Research Summary - Mixicles: Simple Private Decentralized Finance

TL;DR

  • Chainlink Mixicles enable the creation of privacy-preserving financial smart contract instruments by separating payment inputs from payment outputs using a mixer design with conditioned reports from blockchain oracles. Mixicles provide privacy of both the terms and outcomes of the agreement by keeping information off-chain, while also minimizing expensive cryptographic computation.

Citation

  • Juels, A., Breidenbach, L., Coventry, A., Nazarov, S., Ellis, S., & Magauran, B. (2019, September 3). Mixicles: Simple Private Decentralized Finance. Retrieved from https://chain.link/mixicles.pdf

Link

Core Research Question

  • How can blockchain oracles enable the creation of privacy-preserving financial smart contracts on blockchain networks such as Ethereum without relying on expensive cryptography or complicated contract structures?

Background

  • Smart contracts are pieces of programmatic logic created by users that are hosted on a blockchain network. Every state change is initiated by a private key holder and is both executed and verified across every node in the blockchain network.
  • Blockchain oracles are off-chain mechanisms that connect on-chain smart contracts to external resources such as data APIs that operate outside of the blockchain network. Such data (conditioned reports) is often required in the execution of automated smart contract applications.
  • Decentralized Finance (DeFi) is an ecosystem of smart contract-based financial applications that seeks to increase transparency, facilitate fair economic access, and reduce counterparty risks through the use of decentralized blockchain networks and on-chain coded logic.
  • Mixers (also known as tumblers) are tools used for improving the anonymity of cryptocurrencies by disconnecting payment inputs from payment outputs by “mixing” user deposited funds together, obscuring the originating address from which funds were sent.

Summary

  • There is a large amount of value in the traditional economy waiting to migrate on-chain. However, there are currently two problems in the blockchain space preventing more sophisticated classes of financial agreements from being brought on-chain.
    • The first problem is access to secure and reliable blockchain oracles required for smart contracts to access external resources like data feeds. Chainlink aims to solve this problem through its decentralized oracle network, providing data feeds such as the price of a specific stock which can be used to settle an options contract at expiry.
    • The second problem is smart contract confidentiality as currently, smart contracts can leak critical business intelligence such as monetary amounts, instrument terms, and participating counterparties. Contract privacy is both a business and legal requirement for most traditional financial institutions in order to prevent front-running and/or undesired market movements.
  • To overcome these issues, this paper introduces the concept of a “mixicle”, an oracle-enabled smart contract providing confidentiality for on-chain DeFi instruments. Mixicles operate similarly to traditional mixers, but they provide a few key differences.
    • Mixicles are designed for the purpose of preserving privacy for financial instruments, not the concealment of cryptocurrency movements.
    • Mixicles rely on oracle reports to determine payouts, rather than random shuffling.
    • Mixicles are also amenable to audit and regulation, providing an opt-in compliance attribute.
  • The design goals of Mixicles are simplicity and efficiency, in addition to compatibility with the existing Chainlink Network and its accountability features (ability to monitor and enforce correct oracle behavior). For this reason of simplicity, Mixicles avoids the usage of zero-knowledge proofs (ZKPs) and Trusted Execution Environments, opting for a conceptually simpler design.
  • The paper focuses on the implementation of Mixicles for the Ethereum blockchain, but similar constructions work for both permissionless and permissioned blockchains such as Hyperledger Fabric, Tezos, NEO, Libra (Diem), etc. Additionally, the focus is on two-player mixicles, although the construct can be expanded to a larger number of contract participants.

Method

  • The traditional solution to smart contract privacy involves mixing, taking cryptocurrency payments from one set of users as input, and making payments to another (possibly overlapping) set of users as output. The key benefit of mixing is that it makes the correspondence between inputs and outputs private. Observers outside of the mixing process cannot tell who’s paid whom. The larger the amount of participants in this mixing process, the larger the anonymity set.

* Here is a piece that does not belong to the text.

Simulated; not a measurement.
{"formula": "YInGa2S6", "space_group": "C2/c", "property": "refractive index and optical absorption", "method": {"name": "r²SCAN by independent particles, moved to HSE06's gap, without excitons, local fields, phonons or spin–orbit coupling", "program": "dft", "known_error": "In our tests on 54 crystals with direct gaps over 1.2 eV, it missed the refractive index measured below the gap by 3% on average, while Abbe numbers were about a quarter too high, and absorption near the edge was often only half the measured."}, "notes": ["The onsets share the error of HSE06's gap. In our tests on 150 semiconductors to which it gave 1 to 4 eV, HSE06 missed the measured gap by 0.3 eV on average, and was up to about 1 eV too narrow in ionic ones.", "The remaining notes are on the crystal's structure and ground state.", "The gap in r²SCAN is typically 20 to 30% too narrow, by our tests."], "structure": {"cell": {"a": 12.234, "b": 11.621, "c": 6.551, "beta": 101.7}, "sites": [["Y", "4e", 0, 0.0978, 0.25], ["In", "4e", 0, 0.7166, 0.25], ["Ga", "8f", 0.1886, 0.4145, 0.2881], ["S", "8f", 0.1185, 0.0926, 0.6478], ["S", "8f", 0.1269, 0.2552, 0.1042], ["S", "8f", 0.1387, 0.4206, 0.608]], "relaxed_in": "r²SCAN", "starting_structure": "a calculated one from the Alexandria database"}, "values": {"refractive_index_at_long_wavelengths": 2.45, "electronic_permittivity": 5.99, "refractive_index_at_589_nm": 2.62, "refractive_index_at_589_nm_by_polarisation": {"along b": 2.58, "at 25° from a": 2.62, "at 37° from c": 2.66}, "birefringence_at_long_wavelengths": 0.053, "birefringence_at_589_nm": 0.076, "abbe_number": null, "onset_of_direct_absorption_at_1_per_μm_eV": 2.55, "onset_above_band_gap_eV": 0.2, "onset_of_direct_absorption_at_10_per_μm_eV": 3.41, "direct_absorption_at_589_nm_per_μm": 0, "efficiency_of_an_ideal_solar_cell_0.5_μm_thick_by_direct_absorption_percent": 11.3}, "ground_state": {"method": "r²SCAN", "program": "dft", "energy_above_hull_meV_per_atom": 51, "magnetic_order": "none"}, "notes_on_the_results": {"notes": ["Every transition is moved up by 0.55 eV, which makes the least direct gap 2.39 eV, as in HSE06. The band gap in HSE06 is 2.36 eV, and without phonons nothing is absorbed between the two.", "The transition across r²SCAN's least direct gap, at Γ, is allowed: its Kane energy 2|p|²/m is 1.20 eV, as a mean over polarisations.", "Some polarisation reaches 1 per μm at 2.42 eV, and at 2.80 eV all of them do, a spread of 0.38 eV. The first polarisation lies at 5° from a and the last along b, 90° apart.", "Up to 9 eV, the mean ε₂, smoothed by 0.1 eV, has a peak of 8.2 at 7.2 eV.", "The mean index rises by 0.1864 from 656 to 486 nm, for an Abbe number of 8.7, which doesn't count, since the crystal absorbs at or near those wavelengths.", "Sunlight (AM1.5G) offers 8.1 mA/cm² above the band gap of 2.36 eV, of which a film 500 nm thick on a mirror, with no reflection at its front, absorbs 6.0. With only the radiative loss of a perfect absorber with that gap, a film's efficiency would be 11.3%."]}, "run_times": {"this_property": ["HSE06 single point with band energies (20 atoms, 24 k-points, bands at 6 k-points): 32 s on 16 vCPUs (AMD EPYC).", "r²SCAN single point with independent-particle optics (20 atoms, 40 k-points, 20-point k-mesh for the optics, 181 bands, k·p interpolation between the k-points): 1.8 min on 4 vCPUs (AMD EPYC).", "r²SCAN single point with independent-particle optics (20 atoms, 40 k-points, 1 k-point for the optics, 44 empty bands): 25 s on 4 vCPUs (AMD EPYC).", "Together these used 18 vCPU-minutes."]}}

  • In a generalized view, mixers (also known as tumblers) can be seen as a “payment switch whose internal operation is private.” In a tumbler, the switch is randomized, but in a mixicle the switch instead takes input from an oracle. This expands the functionality of a traditional mixer to support financial use cases such as bets (representing most financial agreements).
  • As an example, a Mixicle can pay all funds it receives to one player, choosing this player based on the outcome of some predefined event x as reported by an oracle. In Figure 2, Alice and Bob are the two players, while P0 and P1 represent pseudonymous addresses with one owned by Alice and the other Bob. While these addresses are publicly known, which belongs to Alice and which belongs to Bob is unknown to outside parties.
  • The switch, which determines if P0 or P1 receives the payment, is set by a blockchain oracle reporting on event x and can take the form of a Boolean value (concealing what the event was), where for example switch(x) = 0 pays all funds to P0 and switch(x) = 1 pays all funds to P1.

  • If the event used was based on the price of a specific stock, then this binary Mixicle would be a financial instrument known as a binary option. This binary Mixicle not only provides confidentiality for the receiver’s identity but also makes private the nature and outcome of the underlying bet. The switch does not need to be binary but can support arbitrary switch logic.

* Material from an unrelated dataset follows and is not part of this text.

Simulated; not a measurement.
{"formula": "K2Ni3F8", "space_group": "C2/m", "property": "effective masses", "method": {"name": "r²SCAN+U without spin–orbit coupling or phonons, as the bare bands' conductivity masses, averaged over each edge's carriers at 300 K", "program": "The DFT code and BoltzTraP2 26.3.1"}, "notes": ["A carrier's mass is the harmonic mean over directions.", "The distance to the next band is the least at one k-point, among the states within 0.1 eV of the edge.", "A density-of-states mass is that of one band with both spins which would hold as many carriers.", "The moments are held in their order, which a real crystal may have lost at 300 K. Another order, even of nearly the same energy, can halve or double a heavy mass.", "Values are capped at 50 mₑ. A heavier mass is only rough, and the interpolation's noise can make it far too light.", "These masses can depend strongly on the U, and with the same U two codes differed by a quarter in one of our tests. Real carriers in such a crystal may hop as small polarons, which are left out.", "Coordinates of k are in the reciprocal axes of the conventional cell.", "The remaining notes are on the crystal's structure and ground state.", "In our tests on five chlorides and bromides, the gap in r²SCAN with a U was up to 1.5 eV too narrow. We have tested no fluoride, whose gap may be several eV too narrow.", "r²SCAN+U can choose the wrong magnetic order, or give one to a crystal that really has none."], "caution": "Some of these results are doubtful; see the notes after them.", "structure": {"cell": {"a": 12.379, "b": 6.194, "c": 5.303, "beta": 108.67}, "sites": [["K", "4i", 0.2735, 0, 0.829], ["Ni", "2a", 0, 0, 0], ["Ni", "4h", 0, 0.2564, 0.5], ["F", "4i", 0.0895, 0, 0.4016], ["F", "4i", 0.4017, 0, 0.54], ["F", "8j", 0.0913, 0.2206, 0.8832]], "relaxed_in": "r²SCAN+U (U = 2.4 eV on Ni)", "starting_structure": "a calculated one from the Alexandria database"}, "values": {"electron_mass_mₑ": 18, "electron_masses_by_direction_mₑ": {"along b": 11, "along c": 14, "normal to the bc plane": "over 50"}, "electron_density_of_states_mass_mₑ": 11, "effective_density_of_conduction_states_at_300_K_per_cm3": 8.8e+20, "conduction_bottom_at": "near k = (0, 0.45, 0.5)", "distance_to_the_next_conduction_band_of_its_spin_eV": 0.0, "distance_to_the_conduction_bottom_of_the_other_spin_eV": 0.33, "hole_mass_mₑ": 11, "hole_masses_by_direction_mₑ": {"at 3° from c": 6.3, "along b": 12, "at 3° from the normal to the bc plane": 35}, "hole_density_of_states_mass_mₑ": 10, "effective_density_of_valence_states_at_300_K_per_cm3": 8.4e+20, "valence_top_at": "zone-boundary point k = (0, 0, 0.5)", "distance_to_the_next_valence_band_of_its_spin_eV": 0.04, "distance_to_the_valence_top_of_the_other_spin_eV": 0.0}, "ground_state": {"method": "r²SCAN+U", "program": "dft", "energy_above_hull_meV_per_atom": 59, "magnetic_order": "ferromagnetic", "kind_of_order_is_decided_in_this_method": false}, "notes_on_the_results": {"notes": ["Electrons, whose edge lies at a point near k = (0, 0.45, 0.5): 11.3 mₑ along b, 14.2 along c and 95 normal to the bc plane, with a harmonic mean of 17.7. Their density-of-states mass, that of one band with both spins which would hold as many carriers as all their valleys do, is 10.7 mₑ. At the edge's own wavevector, the next band of its spin lies 0.19 eV higher. Among the states within 0.1 eV of the edge, that vertical distance falls to zero. The other spin's edge lies about 0.33 eV higher.", "The remaining notes are on the crystal's structure and ground state.", "The magnetic order is undecided, since the lowest states are too close to rank with confidence."], "on_the_method": {"known_error": "We have no test on magnets or on bands as narrow as its electrons' and holes', whose masses depend strongly on the functional and the U, and whose real carriers often hop as small polarons."}}, "run_times": {"this_property": ["r²SCAN+U single point with band energies, 5 runs (13 atoms, 192 k-points, spin-polarised): from 12 s (bands at 1 k-point) to 37 s (bands at 320 k-points) on 16 vCPUs (AMD EPYC), summing to 2.3 min.", "BoltzTraP2, band interpolation and Boltzmann transport (13 atoms, 17 bands, 344 irreducible k-points): 10 s on 4 vCPUs (Intel Xeon).", "Together these used 37 vCPU-minutes."]}}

  • The paper covers the adversarial model and security requirements of Mixicles including the oracles, internal players, external players, as well as the overarching goals of a Mixicle including Confidentiality, Auditability, and Robustness.
    • Confidentiality is provided through two primary components. The first is payment confidentiality which ensures privacy for the identities of the players to which payments are routed and privacy for the amounts involved in the underlying financial instrument. The second is query confidentiality which makes the switch and event x private for external players and even the oracle if additional trusted hardware like Town Crier or cryptography like DECO is used. Additionally, there is timing confidentiality by delaying results to prevent side-channel attacks which can reveal information about which event the switch was based upon.
    • Auditability is provided through an immutable transaction record where a third party can verify claims about the terms, execution, and payouts of the Mixicle using on-chain ciphertexts that can be decrypted by a specific key holder such as an auditor, regulator, or law enforcement.
    • Robustness is provided through three interrelated components provided by the Chainlink oracle network and its network of trusted, publicly known oracle nodes. The first is accountability where if an oracle behaves incorrectly, then any internal player can prove this non-compliance to an auditor. The second is collusion-resistance where no coalition including the oracle or any actor can defraud an internal player except by means of an auditable oracle failure. The third is denial of service resistance where if the oracle fails to provide timely Mixicle inputs, then players can still withdraw their funds.
  • The first Mixicle construction is the “SIMI: Simple Mixicle” which is a basic but practical construction for a two player, binary option. The players each generate pseudonymous addresses and an associated bit for each, and then commit to the specification of the switch used, the time it is run, the payment amount that each will pay in, and a deadline for which the oracle must report. These terms are signed by all parties and sent to the oracle off-chain to be signed and returned. After these terms are on-chain and the off-chain event occurs, the oracle delivers the result to the contract in the form of a single bit, signifying who wins payment, where the true meaning of the bit is only known to the internal players. The smart contract then pays out the combination of both user deposits to the address associated with the oracle’s reported bit.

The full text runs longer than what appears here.